BRAUTIGAM, DEBORAH ANNE; PHD
FLETCHER SCHOOL OF LAW AND DIPLOMACY (TUFTS UNIVERSITY), 1987
POLITICAL SCIENCE, INTERNATIONAL LAW AND RELATIONS (0616)
Project-based agricultural technology transfer is a twentieth century phenomenon,
comprised primarily of
transfers from North to South. This thesis examines an alternative to the norm:
technical cooperation
between developing countries, in the form of three Chinese rice projects in
three West African countries:
Liberia, Sierra Leone, and The Gambia. Using an interdisciplinary approach that
treats projects as 'open
systems,' an approach that recognizes the interrelatedness of technology, society,
institutions and
economics, the dissertation addresses the question of the nature and effect
of the Chinese approach to
agricultural assistance in West Africa. The study is based on fifteen months'
fieldwork in West Africa. After
outlining a model of modern agricultural development in China, the study establishes
that the Chinese
agricultural projects do indeed involve an attempt to transfer important aspects
of the techniques,
organizational forms, and ideology that characterize China's own agricultural
development. The technical
designs of the three projects undertaken by the Chinese indicate clearly that
the innovations introduced
by the Chinese represent an attempt to apply their own rural solutions to West
African agricultural needs.
But political pressures to set up successful demonstration farms led to intensive
Chinese management
which the host countries have found difficult to replicate or continue.
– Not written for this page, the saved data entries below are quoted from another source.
[N12] Sr2MgAu4Ge3 [P-4m2], neutral Mg-on-Au antisite (site 3 of 3), 30-atom cell: density of states within about 0.4 eV of the Fermi energy = 0.415 states/eV per atom
[r²SCAN+rVV10] TaPt₂SSe₅ [No. 8]: density of states within about 0.4 eV of the Fermi energy = 0.432 states/eV per atom
[DFT (r2SCAN)] TiIrP [No. 62], neutral antisite titanium on the iridium sublattice (TiIr), 24-site supercell: density of states within about 0.4 eV of the Fermi energy = 0.486 states/eV per atom
[hybrid DFT (HSE06)] Hf5Ti5Ge6 [Amm2], neutral Ge vacancy (site 3 of 4), 32-atom cell: density of states within about 0.4 eV of the Fermi energy = 0.483 states/eV per atom
[DFT (r2SCAN)] Co₇Ge [No. 25]: density of states within about 0.4 eV of the Fermi energy = 0.804 states/eV per atom, spin polarization ratio near the Fermi energy = -63.61 %, largest local spin magnetic moment μ_spin = 1.911 Bohr magnetons
[DFT (r2SCAN)] Mo4MnB2Si [Fmmm], Re substituting for Mo, 1 in 16 (remark: not the ground state): density of states within about 0.4 eV of the Fermi energy = 0.533 states/eV per atom, spin polarization ratio near the Fermi energy = 17.63 %, total spin magnetic moment of the cell = 11.25 Bohr magnetons, largest local spin magnetic moment μ_spin = 2.761 Bohr magnetons
[r²SCAN+SOC] CaCu₄In₈ [No. 12], neutral antisite calcium on the indium sublattice (CaIn) (10-fold site), 26-site supercell: density of states within about 0.4 eV of the Fermi energy = 0.307 states/eV per atom
[DFT (PBEsol)] Nb₇Mo₅ [No. 65], neutral molybdenum vacancy defect (VMo) (next to 4 Mo and 4 Nb), 24-site supercell: density of states within about 0.4 eV of the Fermi energy = 0.938 states/eV per atom
[BEEF-vdW] Ta6Ru7 [R-3m]: density of states within about 0.4 eV of the Fermi energy = 1.156 states/eV per atom
[OFR2] MgSc₂Zr [No. 123], titanium substitutional on zirconium (TiZr), 1 out of 8: density of states within about 0.4 eV of the Fermi energy = 1.085 states/eV per atom
[DFT (LDA)] MgCuO₂ [No. 67], neutral copper vacancy defect (VCu), 32-site supercell: density of states within about 0.4 eV of the Fermi energy = 0.315 states/eV per atom
[DFT (LDA)] RhAl5 [I4/mcm]: density of states within about 0.4 eV of the Fermi energy = 0.336 states/eV per atom
[v2-sregTM] Ni₅As [No. 12]: density of states within about 0.4 eV of the Fermi energy = 1.274 states/eV per atom
[r²SCAN+D3(BJ)] ZrV₂SnSe₈ [No. 10]: density of states within about 0.4 eV of the Fermi energy = 0.508 states/eV per atom, spin polarization ratio near the Fermi energy = 61.96 %, largest local spin magnetic moment μ_spin = 1.551 Bohr magnetons
[BEEF-vdW] ZrIr2In [P4/mmm]: density of states within about 0.4 eV of the Fermi energy = 0.406 states/eV per atom
[optB86b-vdW] Hf4Bi2AsP [P-3m1], neutral Hf interstitial, 32-atom cell: density of states within about 0.4 eV of the Fermi energy = 0.380 states/eV per atom
[r²SCAN+rVV10] Mg₃Pd₂Ag₃ [No. 189], manganese substitutional on magnesium (MnMg), 1 out of 9: density of states within about 0.4 eV of the Fermi energy = 0.321 states/eV per atom, spin polarization ratio near the Fermi energy = -3.44 %, total spin magnetic moment of the cell = 4.495 Bohr magnetons, largest local spin magnetic moment μ_spin = 4.321 Bohr magnetons
[DFT (PBEsol)] MgLaPd₂Zn [No. 119], neutral antisite zinc on the palladium sublattice (ZnPd), 25-site supercell: density of states within about 0.4 eV of the Fermi energy = 0.525 states/eV per atom
[DFT (r2SCAN)] Ti₆IrGe₂ [No. 189]: density of states within about 0.4 eV of the Fermi energy = 0.968 states/eV per atom
[HSE06+D3(BJ)] 1T-HfTe₂, lanthanum substitutional on hafnium (LaHf), 1 out of 9: density of states within about 0.4 eV of the Fermi energy = 0.159 states/eV per atom
[DFT (r2SCAN)] Mg₉AgIn₂ [No. 123], neutral antisite silver on the indium sublattice (AgIn), 48-site supercell: density of states within about 0.4 eV of the Fermi energy = 0.383 states/eV per atom
[DFT (PBEsol)] HfRh₂Ga [No. 139], neutral gallium vacancy defect (VGa), 32-site supercell: density of states within about 0.4 eV of the Fermi energy = 0.346 states/eV per atom
[DFT (r2SCAN)] L12-ordered CrPt₃, silicon substitutional on chromium (SiCr), 1 out of 8: density of states within about 0.4 eV of the Fermi energy = 1.034 states/eV per atom, spin polarization ratio near the Fermi energy = 47.51 %, total spin magnetic moment of the cell = 21.85 Bohr magnetons, largest local spin magnetic moment μ_spin = 3.255 Bohr magnetons
[r²SCAN+D3(BJ)] NbSn₂S₆ [No. 12], lead substitutional on tin (PbSn), 1 out of 12 (remark: doubtful: the cells may differ in a second way, such as a distortion that only some of them made, so their differences needn't come from the stated change): density of states within about 0.4 eV of the Fermi energy = 0.236 states/eV per atom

Calculated properties

cubic trinickel silicide (#221), +2% biaxial strain in the (001) plane; GFN1-xTB (tight binding); total energy per atom referenced to zero strain: 2.880 meV per atom; avg. in-plane stress (+ = tension): 1.110 GPa
trigonal ordered ZnSe₀.₇₅Te₀.₂₅ (#156); Stillinger-Weber (force field); V/N: 24.3 Å³/atom
monoclinic ScGa₂AlO₆ (#8), at 3 GPa; GLLB-SC; reciprocal of the direction-averaged inverse hole effective mass: 3.608 m_0
CdHgZnS3 (P3m1), -1% biaxial strain in the (0001) plane; PET-MAD-S 1.6 (machine-learned potential); total energy per atom referenced to zero strain: 1.442 meV per atom; avg. in-plane stress (+ = tension): -0.984 GPa
trigonal magnesium tin nitride (#156), +0.8% biaxial strain in the (11-20) plane; PBE; V/N: 14.6 Å³/atom
orthorhombic GeSSe (#74); PET-OMat-S (machine-learned potential); Hill-averaged shear modulus G_H: 23.49 GPa; Hill Young's modulus E_H: 59.78 GPa; polycrystalline Poisson's ratio ν (Hill average): 0.273; isotropic aggregate V_P: 4.010 km/s; polycrystalline shear wave velocity: 2.242 km/s; Debye characteristic temperature from elastic data: 266.2 K
rhombohedral Ba₂Si₃C (#155); LDA (remark: doubtful: it includes the strain energy of another functional's geometry); formation energy: 0.00 eV/atom
carbon, isolated sheet, +2% uniaxial strain in its plane, at right angles to a shortest lattice vector, other dimensions held; PBE; work function Φ: 4.50 eV
SiGe (P3m1), +3.6% biaxial strain in the (0001) plane; PBEsol (remark: without LO-TO splitting); ω_max(Γ): 436 cm-1; vs measured: Si0.5Ge0.5 (diamond-type random alloy, Fd-3m): highest zone-centre phonon 490 cm⁻¹ (film, 300 K, Raman scattering)
SrH2 (Fm-3m); PBE; V/N: 16.8 Å³/atom; vs measured: SrH2 (Pnma): volume 14.93 Å³/atom (293 K, diffraction)
RhCo (P-6m2); WC; DOS within ~0.2 eV of E_F: 1.051 states/eV per atom; mean magnitude of the group velocity on the Fermi surface: 3.685 10⁵ m/s; spin polarization near the Fermi level: -25.80 %; largest atomic spin magnetic moment: 2.028 μ_B
hexagonal Ti₂Cr₂AlN₃ (#186), -4.5% biaxial strain in the (0001) plane; optB88-vdW (remark: doubtful: a reported test of magnetic order or of stability may not show what is said of it); spin polarization near the Fermi level: 28.73 %; largest atomic spin magnetic moment: 2.183 μ_B
Bi2FeGaO6 (R3); r2SCAN (remark: doubtful: it includes the strain energy of another functional's geometry); formation energy: -1.59 eV/atom
rhombohedral Eu₅Mn₂C₆ (#166); PBE+U; formation energy: 0.53 eV/atom
body-centered cubic tantalum; RPBE; DOS within ~0.2 eV of E_F: 1.357 states/eV per atom; mean magnitude of the group velocity on the Fermi surface: 5.803 10⁵ m/s
L21 MnPd₂Ge; r2SCAN; total magnetic moment per atom: 1.06 Bohr magnetons per atom; vs measured: saturation moment per atom 0.8 μB
Ba2HgZnO4 (P2); PBE; V/N: 19.1 Å³/atom
InGaS2 (P-6m2); HSE06@PBE; calculated E_g: 1.82 eV
HfZrTiN3 (P3m1), -1% uniaxial strain along [0001]; rev-vdW-DF2; DOS within ~0.2 eV of E_F: 0.348 states/eV per atom
hexagonal LuFe₆Ge₃Si₃ (#187), +2.4% uniaxial strain along [0001]; SevenNet-l3i5 (machine-learned potential); V/N: 13.4 Å³/atom
tetragonal ordered HgSe₀.₅Te₀.₅ (#115); PET-OMat-S (machine-learned potential) (remark: without LO-TO splitting); ω_max(Γ): 134 cm-1
tetragonal SrMg₂Al (#123); PET-MAD-S 1.6 (machine-learned potential); bulk modulus: 32 GPa
CsKMgSe2 (P-4m2), at 1.5 GPa; PBEsol (remark: doubtful); reciprocal of the direction-averaged inverse hole effective mass: 1.252 m_0
orthorhombic AgInSTe (#24), -2.25% uniaxial strain along [010], other dimensions held; PBEsol; calculated E_g: 0.19 eV
AuBe (P213); r2SCAN; DOS within ~0.2 eV of E_F: 0.223 states/eV per atom
orthorhombic Ba₃Ti₂SnO₉ (#65), +1.2% uniaxial strain along [100]; r2SCAN+D3(BJ)-ATM; m_e*: 2.10 m_0
orthorhombic Sc₂In₂YN₅ (#44); PBEsol; formation energy: -1.10 eV/atom
monoclinic Si₈C₇Ge (#6), -0.75% uniaxial strain along [010]; PBEsol; DOS within ~0.4 eV of E_F: 0.089 states/eV per atom; total energy per atom referenced to zero strain: 0.753 meV per atom; applied uniaxial stress (σ > 0 for tension): -2.641 GPa
ordered Mo₀.₂₅W₀.₇₅S₀.₅Se₁.₅, isolated sheet, -3% biaxial strain in its plane; PBE; total energy per atom referenced to zero strain: 27.93 meV per atom; mean in-plane 2D stress (positive = tensile): -5.002 N/m
rhombohedral Na₆PBi (#166), +3.6% biaxial strain in the (0001) plane; PBEsol; V/N: 25.8 Å³/atom
tetragonal LaAl₆ (#125); MACE-MPA-0 (machine-learned potential); second-order elastic constant C44: 25.48 GPa; polycrystalline Poisson's ratio ν (Hill average): 0.359; isotropic aggregate V_P: 5.545 km/s; polycrystalline shear wave velocity: 2.601 km/s; Debye characteristic temperature from elastic data: 318.9 K
hexagonal MgCu₄O₅ (#186); SevenNet-l3i5 (machine-learned potential) (remark: doubtful: it relaxed to a cell whose proportions differ from the given one's by over 8%); lowest optical phonon frequency at Γ (imaginary shown as negative): 20.84 cm-1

* C16H15BrN2S2 (P-1): r²SCAN+rVV10 electron DOS effective mass 4.3 m_e, N_C (300 K) 2.3e+20 per cm³, energy distance from the lowest conduction band to the next 0.06 eV, hole mass 4.1 m_e, valence band DOS mass 4.3 m_e, effective density of states in the valence band at room temperature 2.3e+20 per cm³
* Sr2EuSbBr3 (P4/mmm, #123): r²SCAN+rVV10 electron DOS effective mass 0.89 m_e, N_C (300 K) 2.1e+19 per cm³, gap to the next-higher conduction band in the same spin channel 0.00 eV, hole mass 18 m_e, valence band DOS mass 7.0 m_e, effective density of states in the valence band at room temperature 4.6e+20 per cm³
* Na3Y(CO3)3 (Ama2): DFT-r2SCAN electron DOS effective mass 0.93 m_e, N_C (300 K) 2.3e+19 per cm³, energy distance from the lowest conduction band to the next 0.19 eV, hole mass 3.6 m_e, valence band DOS mass 3.7 m_e, effective density of states in the valence band at room temperature 1.8e+20 per cm³
* Ba4Ta2O9 (C2/c, #15): DFT-r2SCAN electron DOS effective mass 1.2 m_e, N_C (300 K) 3.4e+19 per cm³, energy distance from the lowest conduction band to the next 0.12 eV, hole mass 3.5 m_e, valence band DOS mass 5.5 m_e, effective density of states in the valence band at room temperature 3.3e+20 per cm³
* Li8CeS6 (R-3, #148): DFT-r2SCAN electron DOS effective mass 42 m_e, N_C (300 K) 6.9e+21 per cm³, energy distance from the lowest conduction band to the next 0.13 eV, hole mass 3.2 m_e, valence band DOS mass 8.0 m_e, effective density of states in the valence band at room temperature 5.7e+20 per cm³
* Rb3Bi2NpS6 (C2/m, #12): r²SCAN+rVV10 electron DOS effective mass 1.2 m_e, N_C (300 K) 3.5e+19 per cm³, gap to the next-higher conduction band in the same spin channel 0.43 eV, hole mass 43 m_e, valence band DOS mass 12 m_e, effective density of states in the valence band at room temperature 1e+21 per cm³
* monoclinic WO3 (P2_1/c, #14): DFT-r2SCAN electron DOS effective mass 1.5 m_e, N_C (300 K) 4.4e+19 per cm³, energy distance from the lowest conduction band to the next 0.00 eV, hole mass 3.0 m_e, valence band DOS mass 7.2 m_e, effective density of states in the valence band at room temperature 4.9e+20 per cm³
* Sr3BiV3O12 (C2/m, #12): DFT-r2SCAN electron DOS effective mass 3.3 m_e, N_C (300 K) 1.5e+20 per cm³, energy distance from the lowest conduction band to the next 0.00 eV, hole mass 3.2 m_e, valence band DOS mass 4.5 m_e, effective density of states in the valence band at room temperature 2.4e+20 per cm³
* PbPdTeO6 (P-31c, #163): DFT-r2SCAN electron DOS effective mass 6.4 m_e, N_C (300 K) 4e+20 per cm³, energy distance from the lowest conduction band to the next 0.01 eV, hole mass 1.0 m_e, valence band DOS mass 1.1 m_e, effective density of states in the valence band at room temperature 2.7e+19 per cm³
* RbAgTcCl6 (P-31c, #163): r²SCAN+rVV10 electron DOS effective mass 9.6 m_e, N_C (300 K) 7.4e+20 per cm³, gap to the next-higher conduction band in the same spin channel 0.00 eV, valence band DOS mass 23 m_e, effective density of states in the valence band at room temperature 2.7e+21 per cm³, energy separation to the next valence band of the same spin 0.00 eV
* RbPO3 (Pnma, #62): DFT-r2SCAN electron DOS effective mass 0.51 m_e, N_C (300 K) 9.2e+18 per cm³, energy distance from the lowest conduction band to the next 0.91 eV, hole mass 7.0 m_e, valence band DOS mass 13 m_e, effective density of states in the valence band at room temperature 1.2e+21 per cm³
* Fr2RbMnO4 (Imm2): r²SCAN+U electron DOS effective mass 4.4 m_e, N_C (300 K) 2.3e+20 per cm³, gap to the next-higher conduction band in the same spin channel 0.10 eV, hole mass 21 m_e, valence band DOS mass 16 m_e, effective density of states in the valence band at room temperature 1.7e+21 per cm³
* CsK2AgBr4 (Cmcm, #63): r²SCAN+rVV10 electron DOS effective mass 0.44 m_e, N_C (300 K) 7.4e+18 per cm³, energy distance from the lowest conduction band to the next 0.33 eV, hole mass 3.0 m_e, valence band DOS mass 4.8 m_e, effective density of states in the valence band at room temperature 2.6e+20 per cm³
* glaserite-type K3TmV2O8: DFT-r2SCAN electron DOS effective mass 2.9 m_e, N_C (300 K) 1.2e+20 per cm³, energy distance from the lowest conduction band to the next 0.00 eV, hole mass 3.2 m_e, valence band DOS mass 9.2 m_e, effective density of states in the valence band at room temperature 7e+20 per cm³
* lomonosovite (Na5Ti2Si2O9(PO4)): DFT-r2SCAN electron DOS effective mass 18 m_e, N_C (300 K) 2e+21 per cm³, energy distance from the lowest conduction band to the next 0.03 eV, hole mass 12 m_e, valence band DOS mass 9.0 m_e, effective density of states in the valence band at room temperature 6.8e+20 per cm³
* Cs4CdNi3F12 (R-3m, #166): r²SCAN+U electron DOS effective mass 7.2 m_e, N_C (300 K) 4.8e+20 per cm³, gap to the next-higher conduction band in the same spin channel 0.03 eV, valence band DOS mass 20 m_e, effective density of states in the valence band at room temperature 2.2e+21 per cm³, energy separation to the next valence band of the same spin 0.00 eV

The
study also assesses the
technical and organizational appropriateness and the costs and benefits of the
projects. The Chinese
irrigation systems, small-scale agricultural machines and implements, rice seed,
and intensive, high
management cultivation techniques were physically well-suited for West African
rice production.
However, the economic analysis establishes that for most of the Chinese rice
farming techniques, the
social cost of production exceeds the benefits. Yet because of heavy government
subsidies, many of
these techniques were still financially profitable. In fact, the high management,
labor intensive model
most resembling Chinese domestic practice was the most financially profitable
in all three countries.
Farmers, however, have not adopted this model, indicating that the diffusion
of this innovation is
dependent on more than profitability. In this case, diffusion was influenced
heavily by the institutional
elements in the Chinese project system.